## [Required work]
Take the data below and extract the lines from the one with "Relaxed structures: KTaO3" to the one with "The amount of", inclusive, exactly as written.

## [Extracted data]

——————————

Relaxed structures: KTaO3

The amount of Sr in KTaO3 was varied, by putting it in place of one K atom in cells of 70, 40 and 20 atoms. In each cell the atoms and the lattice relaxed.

——————————

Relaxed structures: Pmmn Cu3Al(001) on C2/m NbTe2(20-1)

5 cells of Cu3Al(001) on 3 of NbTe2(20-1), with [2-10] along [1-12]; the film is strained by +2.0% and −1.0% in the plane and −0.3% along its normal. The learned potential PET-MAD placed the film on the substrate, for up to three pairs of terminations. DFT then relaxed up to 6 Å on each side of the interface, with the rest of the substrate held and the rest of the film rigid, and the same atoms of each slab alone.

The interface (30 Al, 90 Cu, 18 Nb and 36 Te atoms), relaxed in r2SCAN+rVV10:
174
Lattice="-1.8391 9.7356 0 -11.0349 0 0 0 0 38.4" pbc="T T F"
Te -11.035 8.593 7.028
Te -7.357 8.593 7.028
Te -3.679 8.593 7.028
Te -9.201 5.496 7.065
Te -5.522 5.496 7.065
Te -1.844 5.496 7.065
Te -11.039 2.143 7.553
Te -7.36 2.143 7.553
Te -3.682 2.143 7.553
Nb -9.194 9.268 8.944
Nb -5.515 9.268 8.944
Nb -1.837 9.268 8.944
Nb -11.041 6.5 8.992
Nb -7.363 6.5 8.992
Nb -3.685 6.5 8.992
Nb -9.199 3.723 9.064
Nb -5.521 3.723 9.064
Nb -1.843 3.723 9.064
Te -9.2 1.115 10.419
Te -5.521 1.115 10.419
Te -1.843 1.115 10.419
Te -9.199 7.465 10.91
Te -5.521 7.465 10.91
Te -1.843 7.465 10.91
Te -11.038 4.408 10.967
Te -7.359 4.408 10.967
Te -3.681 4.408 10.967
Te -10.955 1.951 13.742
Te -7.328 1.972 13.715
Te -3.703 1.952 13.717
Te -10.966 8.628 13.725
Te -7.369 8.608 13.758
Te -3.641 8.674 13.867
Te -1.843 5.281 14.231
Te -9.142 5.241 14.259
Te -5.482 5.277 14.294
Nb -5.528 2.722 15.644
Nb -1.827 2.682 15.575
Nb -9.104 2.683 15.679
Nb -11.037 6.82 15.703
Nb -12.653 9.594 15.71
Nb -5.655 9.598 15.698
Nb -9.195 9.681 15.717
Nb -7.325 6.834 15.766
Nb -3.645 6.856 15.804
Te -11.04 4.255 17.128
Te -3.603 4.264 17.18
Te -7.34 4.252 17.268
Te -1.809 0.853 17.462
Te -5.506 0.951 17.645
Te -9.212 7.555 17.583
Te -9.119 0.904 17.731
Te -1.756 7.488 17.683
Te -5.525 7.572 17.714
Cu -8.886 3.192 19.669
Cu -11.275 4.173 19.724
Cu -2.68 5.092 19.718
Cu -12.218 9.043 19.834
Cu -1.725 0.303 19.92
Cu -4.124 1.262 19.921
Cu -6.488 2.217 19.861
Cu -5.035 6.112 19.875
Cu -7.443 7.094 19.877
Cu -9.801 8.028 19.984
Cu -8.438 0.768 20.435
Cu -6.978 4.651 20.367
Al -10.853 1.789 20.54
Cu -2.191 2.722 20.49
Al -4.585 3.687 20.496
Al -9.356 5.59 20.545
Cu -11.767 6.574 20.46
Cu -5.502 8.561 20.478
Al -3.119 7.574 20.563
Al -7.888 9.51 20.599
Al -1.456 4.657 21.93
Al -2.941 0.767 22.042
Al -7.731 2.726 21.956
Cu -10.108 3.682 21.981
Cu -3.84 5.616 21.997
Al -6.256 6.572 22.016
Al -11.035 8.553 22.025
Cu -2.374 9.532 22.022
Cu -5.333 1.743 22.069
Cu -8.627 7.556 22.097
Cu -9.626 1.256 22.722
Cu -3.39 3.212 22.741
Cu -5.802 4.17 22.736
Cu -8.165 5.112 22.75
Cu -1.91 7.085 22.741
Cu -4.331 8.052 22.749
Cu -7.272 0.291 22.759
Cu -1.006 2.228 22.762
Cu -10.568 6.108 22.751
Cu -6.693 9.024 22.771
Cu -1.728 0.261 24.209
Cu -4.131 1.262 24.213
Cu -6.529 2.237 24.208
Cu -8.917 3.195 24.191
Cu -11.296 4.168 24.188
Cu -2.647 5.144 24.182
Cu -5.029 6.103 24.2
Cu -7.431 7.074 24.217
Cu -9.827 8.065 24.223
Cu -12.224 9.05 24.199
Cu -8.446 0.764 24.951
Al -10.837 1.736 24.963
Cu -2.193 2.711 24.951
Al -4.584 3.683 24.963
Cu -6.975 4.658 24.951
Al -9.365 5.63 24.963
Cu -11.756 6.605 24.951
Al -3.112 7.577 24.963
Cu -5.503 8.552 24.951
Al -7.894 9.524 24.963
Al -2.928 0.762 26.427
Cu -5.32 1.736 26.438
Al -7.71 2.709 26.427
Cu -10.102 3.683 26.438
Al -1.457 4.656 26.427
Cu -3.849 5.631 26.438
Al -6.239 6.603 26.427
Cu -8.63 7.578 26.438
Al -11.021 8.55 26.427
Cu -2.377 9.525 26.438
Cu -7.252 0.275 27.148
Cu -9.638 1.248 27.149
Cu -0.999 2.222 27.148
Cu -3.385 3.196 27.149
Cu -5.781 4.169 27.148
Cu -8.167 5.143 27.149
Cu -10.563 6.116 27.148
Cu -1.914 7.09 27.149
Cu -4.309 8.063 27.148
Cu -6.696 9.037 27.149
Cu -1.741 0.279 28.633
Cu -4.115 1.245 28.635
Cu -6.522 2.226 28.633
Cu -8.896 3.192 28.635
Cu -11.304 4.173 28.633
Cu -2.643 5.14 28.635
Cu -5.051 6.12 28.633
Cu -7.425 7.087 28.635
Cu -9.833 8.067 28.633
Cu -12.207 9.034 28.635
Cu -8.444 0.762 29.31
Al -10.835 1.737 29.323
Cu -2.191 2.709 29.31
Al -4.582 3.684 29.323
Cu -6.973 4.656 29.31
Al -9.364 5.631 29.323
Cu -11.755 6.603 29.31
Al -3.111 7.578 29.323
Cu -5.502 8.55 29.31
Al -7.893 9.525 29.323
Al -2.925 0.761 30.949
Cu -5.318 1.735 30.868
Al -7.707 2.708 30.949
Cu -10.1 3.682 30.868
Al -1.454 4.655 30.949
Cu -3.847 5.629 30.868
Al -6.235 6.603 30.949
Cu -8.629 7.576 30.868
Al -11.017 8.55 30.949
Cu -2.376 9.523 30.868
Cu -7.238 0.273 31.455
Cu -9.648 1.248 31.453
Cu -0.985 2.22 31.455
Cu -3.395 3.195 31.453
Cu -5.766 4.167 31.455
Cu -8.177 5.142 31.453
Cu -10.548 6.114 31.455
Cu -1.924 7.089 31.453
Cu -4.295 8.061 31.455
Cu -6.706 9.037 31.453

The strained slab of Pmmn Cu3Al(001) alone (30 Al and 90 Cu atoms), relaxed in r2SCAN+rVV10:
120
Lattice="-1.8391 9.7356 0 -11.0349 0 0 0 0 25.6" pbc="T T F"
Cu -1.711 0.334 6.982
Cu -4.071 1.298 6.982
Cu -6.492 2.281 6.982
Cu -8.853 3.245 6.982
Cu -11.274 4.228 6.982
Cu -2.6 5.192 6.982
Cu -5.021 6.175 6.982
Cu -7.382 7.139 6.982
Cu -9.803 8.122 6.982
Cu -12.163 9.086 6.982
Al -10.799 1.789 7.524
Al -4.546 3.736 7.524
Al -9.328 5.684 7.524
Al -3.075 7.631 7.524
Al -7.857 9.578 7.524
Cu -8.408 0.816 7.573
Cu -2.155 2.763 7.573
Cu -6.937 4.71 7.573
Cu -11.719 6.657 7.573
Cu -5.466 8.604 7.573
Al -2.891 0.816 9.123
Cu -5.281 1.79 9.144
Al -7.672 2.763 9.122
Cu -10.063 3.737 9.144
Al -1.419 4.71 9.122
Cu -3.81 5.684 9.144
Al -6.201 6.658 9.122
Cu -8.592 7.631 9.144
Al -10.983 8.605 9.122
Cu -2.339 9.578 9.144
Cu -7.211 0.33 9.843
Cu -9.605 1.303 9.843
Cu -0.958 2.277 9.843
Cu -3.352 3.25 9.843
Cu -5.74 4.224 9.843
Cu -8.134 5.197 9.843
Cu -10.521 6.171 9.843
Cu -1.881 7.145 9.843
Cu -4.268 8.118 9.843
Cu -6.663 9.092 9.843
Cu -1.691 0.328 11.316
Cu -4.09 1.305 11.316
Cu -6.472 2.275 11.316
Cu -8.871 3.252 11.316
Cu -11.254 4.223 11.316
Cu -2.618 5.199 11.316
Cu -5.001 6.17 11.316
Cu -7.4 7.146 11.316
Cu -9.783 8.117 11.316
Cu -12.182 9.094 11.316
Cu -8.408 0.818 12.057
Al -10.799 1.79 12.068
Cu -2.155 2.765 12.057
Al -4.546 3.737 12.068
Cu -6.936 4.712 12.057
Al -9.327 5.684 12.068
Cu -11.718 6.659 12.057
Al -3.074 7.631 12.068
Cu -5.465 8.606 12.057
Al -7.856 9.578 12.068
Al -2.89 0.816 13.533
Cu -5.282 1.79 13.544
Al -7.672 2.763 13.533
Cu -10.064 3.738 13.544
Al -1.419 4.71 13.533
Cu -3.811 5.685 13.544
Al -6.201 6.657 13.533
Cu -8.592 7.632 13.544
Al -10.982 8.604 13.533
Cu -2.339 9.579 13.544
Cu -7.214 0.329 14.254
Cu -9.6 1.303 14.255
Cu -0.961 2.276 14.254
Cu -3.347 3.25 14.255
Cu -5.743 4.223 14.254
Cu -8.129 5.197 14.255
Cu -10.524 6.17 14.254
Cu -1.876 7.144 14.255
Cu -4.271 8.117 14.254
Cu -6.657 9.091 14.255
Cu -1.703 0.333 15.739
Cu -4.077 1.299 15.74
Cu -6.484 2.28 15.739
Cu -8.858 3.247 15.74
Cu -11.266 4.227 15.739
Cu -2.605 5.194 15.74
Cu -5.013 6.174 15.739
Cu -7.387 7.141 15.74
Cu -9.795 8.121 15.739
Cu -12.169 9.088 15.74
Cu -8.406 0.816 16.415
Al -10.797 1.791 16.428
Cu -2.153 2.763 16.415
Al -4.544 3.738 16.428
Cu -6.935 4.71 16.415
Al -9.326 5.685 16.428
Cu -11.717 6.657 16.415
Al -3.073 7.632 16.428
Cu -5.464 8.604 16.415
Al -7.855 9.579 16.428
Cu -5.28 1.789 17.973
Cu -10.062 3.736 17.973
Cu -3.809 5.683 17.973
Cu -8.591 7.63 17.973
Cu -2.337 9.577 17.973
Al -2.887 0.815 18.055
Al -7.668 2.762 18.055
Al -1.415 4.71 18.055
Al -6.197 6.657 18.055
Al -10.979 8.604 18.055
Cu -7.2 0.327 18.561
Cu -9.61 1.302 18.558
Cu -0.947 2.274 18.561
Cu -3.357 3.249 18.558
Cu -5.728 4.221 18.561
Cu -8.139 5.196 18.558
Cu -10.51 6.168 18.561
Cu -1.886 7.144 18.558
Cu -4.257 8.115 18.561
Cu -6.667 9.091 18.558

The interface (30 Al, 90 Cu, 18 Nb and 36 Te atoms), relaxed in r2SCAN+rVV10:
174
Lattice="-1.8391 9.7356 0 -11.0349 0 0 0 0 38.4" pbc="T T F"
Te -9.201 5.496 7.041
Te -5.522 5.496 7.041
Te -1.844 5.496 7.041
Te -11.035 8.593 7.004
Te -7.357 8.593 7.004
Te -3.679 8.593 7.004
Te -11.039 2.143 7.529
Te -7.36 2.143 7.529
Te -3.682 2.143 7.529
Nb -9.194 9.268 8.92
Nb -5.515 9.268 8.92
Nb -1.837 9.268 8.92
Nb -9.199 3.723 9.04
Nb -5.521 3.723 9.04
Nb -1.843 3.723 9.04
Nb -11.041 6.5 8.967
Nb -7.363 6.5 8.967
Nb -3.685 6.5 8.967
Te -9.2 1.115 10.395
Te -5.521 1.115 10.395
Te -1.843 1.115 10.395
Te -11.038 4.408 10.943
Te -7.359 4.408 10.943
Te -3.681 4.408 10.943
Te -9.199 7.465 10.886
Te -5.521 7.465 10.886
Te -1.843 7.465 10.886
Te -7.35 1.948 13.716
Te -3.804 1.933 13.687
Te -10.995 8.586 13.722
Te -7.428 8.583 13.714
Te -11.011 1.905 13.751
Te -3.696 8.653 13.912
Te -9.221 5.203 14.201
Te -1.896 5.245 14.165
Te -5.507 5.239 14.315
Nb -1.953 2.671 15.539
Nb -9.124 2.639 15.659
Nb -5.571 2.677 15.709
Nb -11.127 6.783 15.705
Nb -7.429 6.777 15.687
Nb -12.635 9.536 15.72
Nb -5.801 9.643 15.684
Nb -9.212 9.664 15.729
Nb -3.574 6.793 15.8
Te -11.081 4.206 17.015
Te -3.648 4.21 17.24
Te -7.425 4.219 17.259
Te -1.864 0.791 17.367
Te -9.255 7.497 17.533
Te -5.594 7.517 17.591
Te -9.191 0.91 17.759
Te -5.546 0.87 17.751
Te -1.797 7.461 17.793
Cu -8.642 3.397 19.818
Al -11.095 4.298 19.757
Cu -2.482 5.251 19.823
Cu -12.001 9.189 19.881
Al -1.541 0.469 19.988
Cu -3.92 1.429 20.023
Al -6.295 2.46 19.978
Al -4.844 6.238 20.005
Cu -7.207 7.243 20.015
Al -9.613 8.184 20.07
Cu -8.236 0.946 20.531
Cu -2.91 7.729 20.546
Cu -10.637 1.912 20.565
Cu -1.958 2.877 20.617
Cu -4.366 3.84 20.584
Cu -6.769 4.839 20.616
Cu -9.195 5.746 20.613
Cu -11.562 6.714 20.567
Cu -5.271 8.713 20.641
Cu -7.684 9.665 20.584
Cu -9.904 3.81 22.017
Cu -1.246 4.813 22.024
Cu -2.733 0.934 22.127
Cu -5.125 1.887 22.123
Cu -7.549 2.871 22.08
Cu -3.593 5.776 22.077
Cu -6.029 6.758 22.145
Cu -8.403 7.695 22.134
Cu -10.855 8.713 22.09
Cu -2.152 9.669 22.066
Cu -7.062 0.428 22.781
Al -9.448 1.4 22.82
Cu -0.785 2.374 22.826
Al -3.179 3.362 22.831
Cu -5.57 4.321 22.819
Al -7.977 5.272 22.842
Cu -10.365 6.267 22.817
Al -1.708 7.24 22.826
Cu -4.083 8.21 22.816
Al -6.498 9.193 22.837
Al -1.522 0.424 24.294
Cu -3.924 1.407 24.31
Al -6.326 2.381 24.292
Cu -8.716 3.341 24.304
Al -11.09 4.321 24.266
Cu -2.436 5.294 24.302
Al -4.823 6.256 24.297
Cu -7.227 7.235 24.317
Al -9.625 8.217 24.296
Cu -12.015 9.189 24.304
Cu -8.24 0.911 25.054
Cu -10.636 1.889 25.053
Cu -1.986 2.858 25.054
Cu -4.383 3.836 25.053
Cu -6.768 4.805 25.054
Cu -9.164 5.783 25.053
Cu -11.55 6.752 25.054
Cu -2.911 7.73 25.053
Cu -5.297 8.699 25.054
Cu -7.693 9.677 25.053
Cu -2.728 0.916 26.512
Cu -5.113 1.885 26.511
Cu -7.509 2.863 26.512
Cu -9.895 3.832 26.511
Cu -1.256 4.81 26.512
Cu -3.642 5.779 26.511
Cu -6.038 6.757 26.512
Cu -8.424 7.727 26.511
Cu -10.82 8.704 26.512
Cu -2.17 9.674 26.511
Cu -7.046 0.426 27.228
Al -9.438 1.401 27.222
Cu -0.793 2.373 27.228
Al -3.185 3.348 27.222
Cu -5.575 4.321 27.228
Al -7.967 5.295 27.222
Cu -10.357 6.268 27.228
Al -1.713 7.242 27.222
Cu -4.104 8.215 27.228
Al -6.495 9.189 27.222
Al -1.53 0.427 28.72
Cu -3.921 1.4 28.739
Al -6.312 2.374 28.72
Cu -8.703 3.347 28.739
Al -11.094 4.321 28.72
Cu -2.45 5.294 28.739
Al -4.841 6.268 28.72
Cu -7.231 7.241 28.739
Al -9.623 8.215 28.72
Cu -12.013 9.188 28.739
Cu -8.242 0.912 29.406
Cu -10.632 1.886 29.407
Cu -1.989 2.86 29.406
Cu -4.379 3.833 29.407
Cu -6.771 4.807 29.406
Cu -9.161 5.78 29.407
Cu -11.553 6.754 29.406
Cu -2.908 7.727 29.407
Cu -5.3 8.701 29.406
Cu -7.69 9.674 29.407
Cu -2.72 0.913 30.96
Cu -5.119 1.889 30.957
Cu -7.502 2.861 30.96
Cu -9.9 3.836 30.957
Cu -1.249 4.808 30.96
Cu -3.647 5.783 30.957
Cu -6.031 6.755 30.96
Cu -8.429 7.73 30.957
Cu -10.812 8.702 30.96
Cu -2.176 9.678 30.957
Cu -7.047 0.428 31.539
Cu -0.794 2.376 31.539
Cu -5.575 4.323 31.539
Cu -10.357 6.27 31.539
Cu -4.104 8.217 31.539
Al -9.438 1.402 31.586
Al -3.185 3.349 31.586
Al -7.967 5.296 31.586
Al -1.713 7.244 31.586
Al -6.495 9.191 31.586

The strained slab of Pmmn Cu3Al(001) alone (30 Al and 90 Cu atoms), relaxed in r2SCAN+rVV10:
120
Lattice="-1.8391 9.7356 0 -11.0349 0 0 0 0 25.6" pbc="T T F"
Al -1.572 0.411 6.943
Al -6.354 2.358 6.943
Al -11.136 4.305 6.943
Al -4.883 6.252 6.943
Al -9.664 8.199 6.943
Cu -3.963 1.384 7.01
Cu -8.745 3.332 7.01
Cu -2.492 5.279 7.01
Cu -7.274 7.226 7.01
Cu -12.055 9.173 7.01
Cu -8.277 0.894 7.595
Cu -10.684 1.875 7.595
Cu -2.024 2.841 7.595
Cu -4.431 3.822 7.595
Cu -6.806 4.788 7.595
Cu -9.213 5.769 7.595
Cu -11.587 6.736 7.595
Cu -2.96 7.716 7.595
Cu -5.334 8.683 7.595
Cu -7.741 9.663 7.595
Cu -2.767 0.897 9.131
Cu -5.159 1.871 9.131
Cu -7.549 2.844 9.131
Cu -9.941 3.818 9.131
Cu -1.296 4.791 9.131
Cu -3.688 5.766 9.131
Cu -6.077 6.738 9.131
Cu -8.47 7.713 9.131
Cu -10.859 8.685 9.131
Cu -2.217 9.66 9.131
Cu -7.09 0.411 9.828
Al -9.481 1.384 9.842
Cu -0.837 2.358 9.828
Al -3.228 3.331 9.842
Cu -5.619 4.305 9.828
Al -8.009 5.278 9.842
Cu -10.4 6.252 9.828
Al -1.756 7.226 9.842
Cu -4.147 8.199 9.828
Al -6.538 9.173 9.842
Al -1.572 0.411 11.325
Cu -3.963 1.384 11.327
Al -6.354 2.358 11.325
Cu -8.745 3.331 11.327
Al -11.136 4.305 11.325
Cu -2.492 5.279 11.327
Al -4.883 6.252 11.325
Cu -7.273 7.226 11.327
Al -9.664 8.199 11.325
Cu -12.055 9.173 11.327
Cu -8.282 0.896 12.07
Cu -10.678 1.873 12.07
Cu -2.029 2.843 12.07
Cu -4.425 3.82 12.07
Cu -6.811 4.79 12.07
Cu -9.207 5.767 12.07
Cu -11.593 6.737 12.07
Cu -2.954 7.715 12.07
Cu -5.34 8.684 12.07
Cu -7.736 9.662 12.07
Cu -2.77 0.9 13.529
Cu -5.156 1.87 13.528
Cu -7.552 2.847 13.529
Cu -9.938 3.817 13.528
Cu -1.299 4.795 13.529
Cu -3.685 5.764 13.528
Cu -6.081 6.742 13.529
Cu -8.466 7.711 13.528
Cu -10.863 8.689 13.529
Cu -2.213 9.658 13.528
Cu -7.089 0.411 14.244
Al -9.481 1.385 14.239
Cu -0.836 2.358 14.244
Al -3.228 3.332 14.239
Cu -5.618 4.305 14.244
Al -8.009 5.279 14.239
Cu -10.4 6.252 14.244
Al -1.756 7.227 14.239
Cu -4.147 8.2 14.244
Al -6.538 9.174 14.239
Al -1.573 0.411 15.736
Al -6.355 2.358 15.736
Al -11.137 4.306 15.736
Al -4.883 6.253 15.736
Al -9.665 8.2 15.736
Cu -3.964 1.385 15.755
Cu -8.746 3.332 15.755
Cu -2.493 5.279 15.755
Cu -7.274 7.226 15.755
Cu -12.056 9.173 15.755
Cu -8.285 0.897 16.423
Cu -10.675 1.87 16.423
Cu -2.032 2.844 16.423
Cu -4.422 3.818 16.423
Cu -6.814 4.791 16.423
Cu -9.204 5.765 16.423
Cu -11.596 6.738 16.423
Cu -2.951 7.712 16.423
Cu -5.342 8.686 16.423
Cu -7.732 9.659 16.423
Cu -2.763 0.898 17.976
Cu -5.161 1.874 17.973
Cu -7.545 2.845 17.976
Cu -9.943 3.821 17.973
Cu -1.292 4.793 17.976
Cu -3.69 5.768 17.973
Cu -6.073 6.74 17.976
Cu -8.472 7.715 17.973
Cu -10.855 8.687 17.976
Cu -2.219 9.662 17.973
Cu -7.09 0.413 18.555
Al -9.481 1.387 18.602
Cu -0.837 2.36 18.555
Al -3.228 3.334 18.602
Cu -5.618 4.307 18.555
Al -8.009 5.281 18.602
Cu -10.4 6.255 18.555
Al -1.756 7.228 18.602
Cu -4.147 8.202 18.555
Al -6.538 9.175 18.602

——————————

## [Problem solution]
Relaxed structures: KTaO3

The amount of Sr in KTaO3 was varied, by putting it in place of one K atom in cells of 70, 40 and 20 atoms. In each cell the atoms and the lattice relaxed.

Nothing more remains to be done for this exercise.